Forced Arbitration Is Not Like Uber

Uber is voluntary. Forced arbitration is, well, forced. 

It’s been a bad week for the U.S. Chamber of Commerce and pro-business Republicans on the issue of forced arbitration. That issue has gone, in just a few days, from being an obscure and somewhat dry lawyers’ debate to one that has a real chance to resonate with voters.

On Sunday, the New York Times and CBS television both waded into the longstanding debate, siding with consumer advocates (and pro-market Republicans) against forced arbitration clauses, those controversial fine-print items found in so many consumer contracts nowadays that effectively deprive us of our right to sue when we’re injured or cheated by companies we do business with.

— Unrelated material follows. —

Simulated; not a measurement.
{"formula": "BaLa3Ti4O12", "space_group": "P1", "property": "magnetic ordering temperature, exchange couplings and magnons", "method": {"name": "r²SCAN linear response, with a classical Monte Carlo", "program": "The DFT code and UppASD 6.0.2", "known_error": "On insulators it came within a fifth of the measured ordering temperature for 10 of 16 in our first test, but within a quarter for only 3 of 11 in a second, where it gave 0.5 to 5 times the measured one."}, "notes": ["These values belong to the calculated collinear order, which may well not be the real one, and another order would have others.", "The spins are turned slightly, with all the electrons free to relax, and the energy is mapped on E = −Σ J e·e over pairs of unit vectors, so a positive J favours parallel spins.", "The response is on a k-mesh of 405 points, with 212 empty bands and a smearing of 0.1 eV.", "The response leaves out the U with which the crystal was relaxed.", "The Curie–Weiss temperature is much rougher than an ordering temperature, and can have the wrong sign where couplings compete.", "An element's sites are numbered as they come in the structure.", "The remaining notes are on the crystal's structure and ground state.", "r²SCAN+U can choose the wrong magnetic order, or give one to a crystal that really has none.", "A U can give moments to a compound with one d electron that really has none, as it does the metal SrVO₃, and VO₂, whose ions really pair.", "With a U, an order of the d orbitals can distort a crystal far more than it really does."], "caution": "Some of these results are doubtful; see the notes after them.", "values": {"curie_temperature_K": null}, "structure": {"cell": {"a": 5.631, "b": 5.663, "c": 7.947, "alpha": 90.21, "beta": 90.17, "gamma": 90.01}, "sites": [["Ba", "1a", 0, 0, 0], ["La", "1a", 0.0532, 0.9889, 0.5001], ["La", "1a", 0.4873, 0.4896, 0.9993], ["La", "1a", 0.5456, 0.4957, 0.4988], ["Ti", "1a", 0.0174, 0.4935, 0.748], ["Ti", "1a", 0.0175, 0.4938, 0.2512], ["Ti", "1a", 0.521, 0.997, 0.2508], ["Ti", "1a", 0.5215, 0.9967, 0.7476], ["O", "1a", 0.0415, 0.5382, 0.0091], ["O", "1a", 0.2394, 0.2303, 0.7644], ["O", "1a", 0.2461, 0.2374, 0.2331], ["O", "1a", 0.2882, 0.7162, 0.2982], ["O", "1a", 0.3056, 0.7227, 0.7077], ["O", "1a", 0.51, 0.9192, 0.0074], ["O", "1a", 0.5246, 0.065, 0.4943], ["O", "1a", 0.7186, 0.2856, 0.7826], ["O", "1a", 0.7327, 0.293, 0.2146], ["O", "1a", 0.8027, 0.7637, 0.2943], ["O", "1a", 0.8066, 0.7702, 0.7082], ["O", "1a", 0.9931, 0.4164, 0.4931]], "relaxed_in": "r²SCAN+U (U = 1.4 eV on Ti)", "starting_structure": "a guess, made by putting other elements into another crystal's structure, and relaxing or resizing it with learned potentials"}, "ground_state": {"method": "r²SCAN+U", "program": "dft", "energy_above_hull_meV_per_atom": 7, "magnetic_order": "ferrimagnetic", "kind_of_order_is_decided_in_this_method": false}, "notes_on_the_results": {"notes": ["Since this calculation closes the gap, none of the figures below is given as a value.", "In this calculation it is a metal, although the ground state has a gap, so what follows are a metal's couplings and may be far from the insulator's. Its spins are Ti1 1.05, Ti4 0.94 and Ti3 0.88 μB, with what they induce around them.", "The chief couplings in meV, each with the first atom's number of such neighbours and how their spins lie: Ti4–Ti3 +2.7 (1 at 3.95 Å, opposed), +5.4 (1 at 4.00 Å, opposed); Ti1–Ti4 +14.4 (1 at 3.96 Å, parallel), +14.3 (1 at 3.99 Å, parallel), +10.4 (1 at 3.99 Å, parallel), +12.8 (1 at 4.02 Å, parallel); Ti3–Ti3 −6.4 (2 at 5.63 Å, parallel); Ti1–Ti3 +1.2 to +2.3 (5 at 5.65 Å, opposed). They are chosen by strength, number and nearness, and the strongest left out is Ti1–Ti1 −9.0 (2 at 7.99 Å, parallel), −0.1 (2 at 7.99 Å, parallel).", "All of one atom's couplings add up to: Ti1 +12.9, Ti4 +19.3, Ti3 −47.7 meV. In such a sum each counts as positive where it favours this order. The model fades them out between 7 and 14 Å, and each sum is of the faded ones, though the chief couplings are given whole. Couplings that aren't listed change these sums markedly. In the model, parallel spins lie 14 meV per spin below this order, with the structure held.", "Cooled in UppASD, the model ends in a spiral or canted state, 21 meV per spin below this order. In that state the Ti3–Ti3 pairs at 5.63 Å that are parallel in this order have a mean cosine of −0.95, and the Ti3–Ti3 pairs at 5.66 Å that are parallel in this order have a mean cosine of −0.95.", "In a classical Monte Carlo (UppASD) the cooled state orders at 67 K, against 176 K in mean field. That state isn't the collinear order that was calculated. Couplings from small turns may not hold so far from the calculated order, so they suggest only that turning some spins would lower it. Moments this small change their size as they turn, which the model leaves out, so the temperatures may be wrong by a factor of two or more. The Curie–Weiss temperature is +98 K. In a ferrimagnet the Curie–Weiss temperature describes only the susceptibility far above the transition, and says little about the transition itself.", "The remaining notes are on the crystal's structure and ground state.", "The crystal's relaxation began in space group Pm with 20 atoms in the primitive cell, and didn't keep that symmetry.", "Against the structure on which the magnetic orders were first compared, the lowest one's relaxation shifts atoms by up to 0.08 Å."]}, "run_times": {"this_property": ["r²SCAN single point (20 atoms, 64 k-points, spin-polarised, light settings): 35 s on 16 vCPUs (AMD EPYC).", "r²SCAN single point with exchange couplings (20 atoms, 405 k-points, spin-polarised): 48 min on 32 vCPUs (AMD EPYC).", "UppASD, classical Heisenberg Monte Carlo temperature scan with the model's ground state (3 spins and 201 couplings per cell, supercells of some thousands of spins): 39 s on 16 vCPUs (Intel Xeon).", "Together these used 26 vCPU-hours."]}}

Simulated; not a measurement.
{"formula": "EuPS3", "space_group": "P2_1/c", "property": "electric field gradients and quadrupole couplings", "method": {"name": "r²SCAN", "program": "dft", "known_error": "In our tests on 74 crystals, none a known magnet or with a U, 83 quadrupole couplings lay typically 10% from the measured ones, but small ones can be far off, and in four salts with nearly degenerate d orbitals Fe's Mössbauer splittings were mostly 1.6 to 3 times too large."}, "notes": ["The gradients are for atoms at rest. Vzz is the tensor's principal value of largest size. A coupling is the size of eQVzz/h, for the isotope's tabulated quadrupole moment Q (Stone, IAEA, INDC(NDS)-0833, 2021). A site's number counts its element's sites in the structure's order.", "Spin–orbit coupling is left out, which can move the gradients at and beside Eu. In our tests it moved some heavy elements' by next to nothing, and Bi's in Bi₂Se₃ by over half.", "We haven't compared a gradient at Eu with measurement, so the known error doesn't cover it.", "The gradients are those of the magnetic state, whose order, uneven filling of the orbitals or slight distortion can give a site a gradient or an asymmetry that the structure's symmetry forbids. Where it makes a site's atoms differ, the largest is given. An NQR line leaves out the hyperfine field of that order, which would split it.", "The remaining notes are on the crystal's structure and ground state.", "r²SCAN can make the volume of a compound of divalent Eu 5% too small.", "r²SCAN puts europium's filled 4f states too high, so the real gap may be much wider than r²SCAN's.", "r²SCAN can choose the wrong magnetic order, or give one to a crystal that really has none."], "caution": "Some of these results are doubtful; see the notes after them.", "values": {"sites": {"Eu": {"Vzz_1e21_V_per_m2": -4.21, "asymmetry": 0.55, "isotope": "151Eu", "quadrupole_coupling_size_MHz": 92.0, "highest_NQR_line_MHz": 26.2}, "P": {"Vzz_1e21_V_per_m2": 0.88, "asymmetry": 0.84}, "S1": {"Vzz_1e21_V_per_m2": 17.8, "asymmetry": 0.01, "Vzz_axis": "towards a neighbouring P", "isotope": "33S", "quadrupole_coupling_size_MHz": 29.8, "highest_NQR_line_MHz": 14.9}, "S2": {"Vzz_1e21_V_per_m2": 17.8, "asymmetry": 0.17, "Vzz_axis": "towards a neighbouring P", "isotope": "33S", "quadrupole_coupling_size_MHz": 29.9, "highest_NQR_line_MHz": 15.0}, "S3": {"Vzz_1e21_V_per_m2": 17.9, "asymmetry": 0.18, "Vzz_axis": "towards a neighbouring P", "isotope": "33S", "quadrupole_coupling_size_MHz": 30.1, "highest_NQR_line_MHz": 15.1}}}, "structure": {"cell": {"a": 6.634, "b": 7.555, "c": 11.288, "beta": 124.29}, "sites": [["Eu", "4e", 0.2073, 0.1163, 0.2494], ["P", "4e", 0.132, 0.6071, 0.0661], ["S", "4e", 0.0856, 0.1989, 0.9397], ["S", "4e", 0.2812, 0.6874, 0.9599], ["S", "4e", 0.369, 0.4995, 0.2609]], "relaxed_in": "r²SCAN", "starting_structure": "a measured one from the Crystallography Open Database"}, "ground_state": {"method": "r²SCAN", "program": "dft", "energy_above_hull_meV_per_atom": 0, "magnetic_order": "ferromagnetic"}, "notes_on_the_results": {"notes": ["By Löwdin's projections, S1's p orbital along the axis of Vzz holds 1.18 electrons, and the two across it 1.70 each on average; S2's p orbital along the axis of Vzz holds 1.18 electrons, and the two across it 1.70 each on average; S3's p orbital along the axis of Vzz holds 1.17 electrons, and the two across it 1.70 each on average. These counts move charge from anions to cations, so they compare only between sites with like neighbours, and to about 0.03 electron. In our tests such counts followed large changes of a gradient, but not always those of about 10%.", "Where the asymmetry is near 1, Vzz's sign and axis say little."]}, "run_times": {"this_property": ["r²SCAN single point with electric field gradients (20 atoms, 90 k-points, spin-polarised): 56 s on 16 vCPUs (AMD EPYC).", "r²SCAN single point (20 atoms, 90 k-points, spin-polarised): 62 s on 16 vCPUs (AMD EPYC).", "Together these used 31 vCPU-minutes."]}}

The Times published a long investigative report (fully rolled out over three days: part I, part II, part III) that documents the ongoing explosion of forced-arbitration clauses and the problems associated therewith: biased arbitrators, secretive proceedings, unfair outcomes, non-transparent decisions.

The series tells of a woman who was forced to pay a hidden, $600 penalty for canceling her phone service; she couldn’t afford arbitration and was blocked from mounting a lawsuit with other, similarly disgruntled consumers. In the end, she broke down and paid the contested penalty.

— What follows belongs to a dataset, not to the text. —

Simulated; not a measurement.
{"formula": "AgMn3(CO3)4", "space_group": "R32", "property": "electric field gradients and quadrupole couplings", "method": {"name": "r²SCAN+U (U = 1.7 eV on Mn)", "program": "dft", "known_error": "In our tests on 74 crystals, none a known magnet or with a U, 83 quadrupole couplings lay typically 10% from the measured ones, but small ones can be far off, and in four salts with nearly degenerate d orbitals Fe's Mössbauer splittings were mostly 1.6 to 3 times too large."}, "notes": ["The gradients are for atoms at rest. Vzz is the tensor's principal value of largest size. A coupling is the size of eQVzz/h, for the isotope's tabulated quadrupole moment Q (Stone, IAEA, INDC(NDS)-0833, 2021). A site's number counts its element's sites in the structure's order.", "The gradients are those of the magnetic state, whose order, uneven filling of the orbitals or slight distortion can give a site a gradient or an asymmetry that the structure's symmetry forbids. Where it makes a site's atoms differ, the largest is given. An NQR line leaves out the hyperfine field of that order, which would split it.", "The remaining notes are on the crystal's structure and ground state.", "r²SCAN+U can choose the wrong magnetic order, or give one to a crystal that really has none."], "caution": "Some of these results are doubtful; see the notes after them.", "structure": {"cell": {"a": 9.689, "c": 7.974}, "sites": [["Ag", "3a", 0, 0, 0], ["Mn", "9d", 0.5355, 0, 0], ["C", "3b", 0, 0, 0.5], ["C", "9e", 0.4629, 0, 0.5], ["O", "9e", 0.5969, 0, 0.5], ["O", "9e", 0.8676, 0, 0.5], ["O", "18f", 0.0008, 0.2019, 0.8085]], "relaxed_in": "r²SCAN+U (U = 1.7 eV on Mn)", "starting_structure": "a calculated one from the Alexandria database"}, "values": {"sites": {"Ag": {"Vzz_1e21_V_per_m2": -3.41, "asymmetry": 0.0}, "Mn": {"Vzz_1e21_V_per_m2": -1.43, "asymmetry": 0.14, "Vzz_axis": "towards a neighbouring O", "isotope": "55Mn", "quadrupole_coupling_size_MHz": 11.4, "highest_NQR_line_MHz": 3.4}, "C1": {"Vzz_1e21_V_per_m2": 2.89, "asymmetry": 0.0}, "C2": {"Vzz_1e21_V_per_m2": 2.82, "asymmetry": 0.13}, "O1": {"Vzz_1e21_V_per_m2": 11.7, "asymmetry": 0.67, "isotope": "17O", "quadrupole_coupling_size_MHz": 7.25, "highest_NQR_line_MHz": 2.03}, "O2": {"Vzz_1e21_V_per_m2": 12.4, "asymmetry": 0.97, "isotope": "17O", "quadrupole_coupling_size_MHz": 7.66, "highest_NQR_line_MHz": 2.04}, "O3": {"Vzz_1e21_V_per_m2": 11.9, "asymmetry": 0.92, "isotope": "17O", "quadrupole_coupling_size_MHz": 7.38, "highest_NQR_line_MHz": 1.98}}}, "ground_state": {"method": "r²SCAN+U", "program": "dft", "energy_above_hull_meV_per_atom": 14, "magnetic_order": "ferromagnetic"}, "notes_on_the_results": {"notes": ["Among the atoms of Mn, Vzz lies along 3 different directions.", "By Löwdin's projections, Mn's d orbitals hold 5.11 electrons, and dxy + dx²−y² − (dxz + dyz)/2 − dz² is −0.10, with z along the axis of Vzz. These counts move charge from anions to cations, so they compare only between sites with like neighbours, and to about 0.03 electron. A positive imbalance makes Vzz more positive, but uneven p orbitals, which aren't counted, often outweigh it.", "At Ag, C1, C2, O1, O2 and O3, a coarser mesh of k-points may change the gradient by up to a quarter, or by 0.04 × 10²¹ V/m² where it is small.", "Where the asymmetry is near 1, Vzz's sign and axis say little.", "The remaining notes are on the crystal's structure and ground state.", "The electrons with a U may settle in several states, and this is the lowest that a search found in this cell.", "The ground state's Fermi level lies about 0.3 eV below a gap of about 3.3 eV, with 1 hole between them for every 20 atoms. A functional without exact exchange, or a high symmetry, can spread out a carrier that the real crystal traps.", "The crystal comes out as a metal with its U, which suits insulators: a U favours moments, and an order of charges or orbitals that would open a gap can be missed."]}, "run_times": {"this_property": ["r²SCAN+U single point with electric field gradients, 2 runs (20 atoms, spin-polarised): 50 s (448 k-points) and 2.1 min (1,152 k-points) on 16 vCPUs (AMD EPYC).", "r²SCAN+U single point (20 atoms, 8×8×8 k-mesh, spin-polarised): 67 s on 16 vCPUs (AMD EPYC).", "Together these used 65 vCPU-minutes."]}}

We learn of a man whose credit score was ruined by an erroneous $125 late fee; barred from court, he has spent three years and $35,000 fighting it in arbitration.

And the Times even reports incidents of arbitrators going to sporting events with the same corporate officials who are parties to their case; or laughing and chumming it up with company representatives in the snack bar before proceedings begin; or winning repeat business in seeming gratitude for having rendered numerous favorable decisions in the past.

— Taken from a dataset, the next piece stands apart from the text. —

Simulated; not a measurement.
{"fragment": "C2", "formula": "C2", "face": "MnP-type RhSi(011)", "about": "Part of a network of reactions for the thermal atomic layer deposition of RhSi on itself. The slab was cut from the crystal at rev-vdW-DF2's lattice (a = 5.570, b = 3.107, c = 6.393 Å), and is 7.0 Å thick, with its lowest 50% of atoms held and Si outermost. In rev-vdW-DF2 it had the lowest surface energy of 38 endings of 9 low-index faces that aren't polar, each in its smallest cell, at chemical potentials midway between those of the film's equilibria with its two neighbouring solids. In rev-vdW-DF2's tests of this slab with Cl, CO and an adatom, a finer k-mesh than the energies' moved an energy of adsorption by up to 0.02 eV (1.2%), and more held layers by 0.05 eV (3.8%), where the percentages are of those energies' mean size. The film is taken to be this form of the crystal, though it may grow in another, or be amorphous.", "method": "Plane-wave PAW DFT. rev-vdW-DF2 made the structures and vibrations, from starts that learned potentials proposed, and r²SCAN+rVV10, optB88-vdW and RPBE are single points on those structures. optB88-vdW is close kin to rev-vdW-DF2, so their agreement shows little, and RPBE has no dispersion, so it binds large fragments too weakly. A star marks what is adsorbed. Each fragment is alone in its cell on a clean face, where a film that grows is crowded and rough. Energies are electronic, with no zero-point energy unless they say so. The slab is Rh48Si48, with its lowest 48 atoms held, in a cell of 1.58 nm² by 22.5 Å, with a dipole correction. Its k-mesh is 2×2 shifted for structures and 2×2 shifted for energies, which are extrapolated from a Gaussian smearing of 0.2 eV. Each energy had a search for lower electronic states. rev-vdW-DF2's also tested for a magnet, and the other methods have spin only where it found one. Free molecules and solids were relaxed in rev-vdW-DF2 too, in cells and meshes of their own, and each method has one cutoff for them and the slab. Atoms count as bonded within 1.22 times the sum of their covalent radii plus 0.1 Å, and hollows of different stacking aren't told apart.", "search": "The learned potential PET-MAD relaxed 40 starts, which were made by docking it at random sites. It then tried 16 changes to the lowest. Another learned potential relaxed 48 more starts. DFT relaxed 2 of the proposed structures.", "known_errors": ["Against 9 binding energies of H, O and small molecules on Ru, Rh and Ir, derived from measurements, the mean absolute error was 0.33 eV (29% of the mean size) in rev-vdW-DF2, 0.49 (43%) in r²SCAN+rVV10, 0.33 (29%) in optB88-vdW and 0.29 (25%) in RPBE. In rev-vdW-DF2, all of them were too strong. RPBE's error is mostly that of NH₃ and two alkanes, which it binds too weakly or not at all. In rev-vdW-DF2, 7 differences between them of over 0.2 eV (0.61 on average) were 25% off, and 100% had the right sign. So rev-vdW-DF2 missed our pass mark (0.2 eV and 25%, with differences under 50% off and 85% right in sign). Trends between faces are barely tested. No measured case had a halogen, a precursor or a large ligand, or was on Mo or a compound.", "No measured case had B, Si, P, a bare cluster or a C–C scission, and the error in an energy of formation grows with each atom.", "A random 75 early fragments were searched again, about three times as hard and from another seed. In rev-vdW-DF2 that found a state over 0.1 eV lower (3% of a mean formation energy) in 6 of them, by at most 0.8 eV. The larger ones among them had had about 50 to 65 starts on PET-MAD, where later ones have 112."], "formation_energy_eV": {"reaction": "2 CH4(g) → C2* + 4 H2(g)", "rev-vdW-DF2": 4.51, "r²SCAN+rVV10": 4.77, "optB88-vdW": 4.47, "RPBE": 5.0, "range": "0.53 eV, 11% of their mean size (0.30 eV without RPBE)", "signs": "agree"}, "formation_energy_per_atom_eV": {"rev-vdW-DF2": 2.26, "r²SCAN+rVV10": 2.39, "optB88-vdW": 2.23, "RPBE": 2.5}, "in_rev-vdW-DF2": {"bonded": "C to 2 Rh and 1 Si (×2)", "bonds_to_the_slab_Å": {"C1–Si(s)": [1.8], "C1–Rh(s)": [2.28, 2.41], "C2–Si(s)": [1.79], "C2–Rh(s)": [2.31, 2.42]}, "own_bonds_Å": {"C1–C2": 1.3}, "bader_charge_e": -1.71, "bader_charges_e": {"C1": -0.85, "C2": -0.86}, "work_function_eV": {"clean": 4.84, "with_it": 4.88}, "d_band_centre_of_the_bonded_atoms_when_clean_eV": -2.06, "largest_move_of_a_slab_atom_Å": 0.31, "wavenumbers_cm-1": "187 282 318 444 644 1631", "poses_and_their_eV_above_it_on_the_structures_mesh": [["C to 2 Rh and 1 Si (×2)", 0.0], ["C to 2 Rh; C to 1 Rh and 1 Si", 0.17]], "structure_Å": "C1 0.00 0.00 1.26; C2 -0.23 -1.28 1.27; Rh(s) 1.10 -1.04 -0.61; Rh(s) -1.47 -0.15 -0.47; Si(s) 0.58 1.30 0.16; Si(s) -0.92 -2.53 0.18"}, "run_times": ["a search for a fragment's poses with the learned potential PET-MAD (98 atoms): 117 s on 16 vCPUs (AMD EPYC).", "relaxations with a learned potential, and not DFT (98 atoms): 3 s on one shared H100.", "rev-vdW-DF2 relaxation of a slab, 3 runs (96 to 98 atoms): 34 to 80 s each on 16 vCPUs (AMD EPYC).", "rev-vdW-DF2 single point on a slab, with a search for lower electronic states, 3 runs (96 to 98 atoms): 20 to 264 s each on 16 vCPUs (AMD EPYC).", "r²SCAN+rVV10 single point on a slab, with a search for lower electronic states, 2 runs (96 to 98 atoms): 98 to 153 s each on 16 vCPUs (AMD EPYC).", "optB88-vdW single point on a slab, with a search for lower electronic states, 2 runs (96 to 98 atoms): 34 to 225 s each on 16 vCPUs (AMD EPYC, Intel Xeon).", "RPBE single point on a slab, with a search for lower electronic states, 2 runs (96 to 98 atoms): 19 to 50 s each on 16 vCPUs (AMD EPYC, Intel Xeon).", "rev-vdW-DF2 force constants of an adsorbate by finite differences in the DFT code (98 atoms): 247 s on 16 vCPUs (AMD EPYC)."]}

Behind all of this, we catch a glimpse of a coalition of corporate lawyers and legal scholars that in the 1990s set out to, in effect, privatize the dispute-resolution system (a band whose number included a young corporate lawyer named John G. Roberts, now chief justice of the United States).

The same day the Times series began, CBS aired an episode of ‘The Good Wife,’ titled ‘Payback.’ In it, a student who has been cheated by her college struggles to obtain redress thanks to a fine-print clause in the admission contract. Only when she threatens to organize her fellow students in a college-wide debt strike (refusing to repay their loans, en masse) does the college relent.

These days, arbitration clauses are everywhere, and they aren’t really voluntary. If they were, no one would be objecting to the problems documented by the Times and dramatized by CBS. We’d have alternatives. But we don’t.

On Monday, the Chamber fired off a scathing broadside against the Times series for being biased in favor of trial lawyers. Walter Olson, one of the trial lawyers’ most outspoken critics, took a similar tone, closing with a snappy argument:

Here is how you should think about this [issue]: Attorneys are the taxi cartels, and arbitration is Uber. And the incumbents want their competitor banned.

Well, no.

There’s nothing terribly Uber-like about these clauses, which are imposed on a pre-dispute, and increasingly on a take-it-or-leave-it, basis, and are increasingly difficult for the consumer to avoid because they’ve become ubiquitous. That makes them effectively unconscionable. (Uber, for those readers who don’t know, is the popular, web-based ride-sharing service that, as far as I can tell, is 100 percent voluntary. Forced arbitration, by contrast, is voluntary for only one party, the company.)

If forced arbitration is Uber, then darkness is light, hot is cold, and Ewoks are Wookiees. And Big Mommas 3 is funny.

Contrary to what pro-business Republicans like to insinuate, the rise of coerced arbitration is not the product of free choice and market forces but of public policy. Washington has intentionally tilted the playing field in that direction.

The Federal Arbitration Act of 1925 makes binding arbitration clauses ‘valid, irrevocable, and enforceable’ in federal courts, except when they are unconscionable. Prior to that time, courts were reluctant to enforce binding arbitration before an actual dispute had arisen, precisely on natural-justice grounds. Then, in 2011 and 2013, the Supreme Court in two major cases read the act in ways that effectively narrow that ‘unconscionability’ exception out of existence.

The net effect has been to turn the Seventh Amendment on its head: Instead of preserving, federal law now increasingly restricts our right to a civil jury trial.

Olson is right about one thing. The trial lawyers do behave like a cartel. And so do corporate interests. One is reminded of Newton’s Third Law. For every predatory trial lawyer, there is an equal and opposite crony capitalist; for every rent-seeking ambulance-chaser, a rent-seeking businessman. But the businessman has this advantage: He operates on a playing field tilted in his favor by force of law.

Olson’s Uber analogy is backward. It is corporate America that is the cartel, trying to shield itself from accountability. What is Uber-like is the movement to restore consumers’ freedom to choose.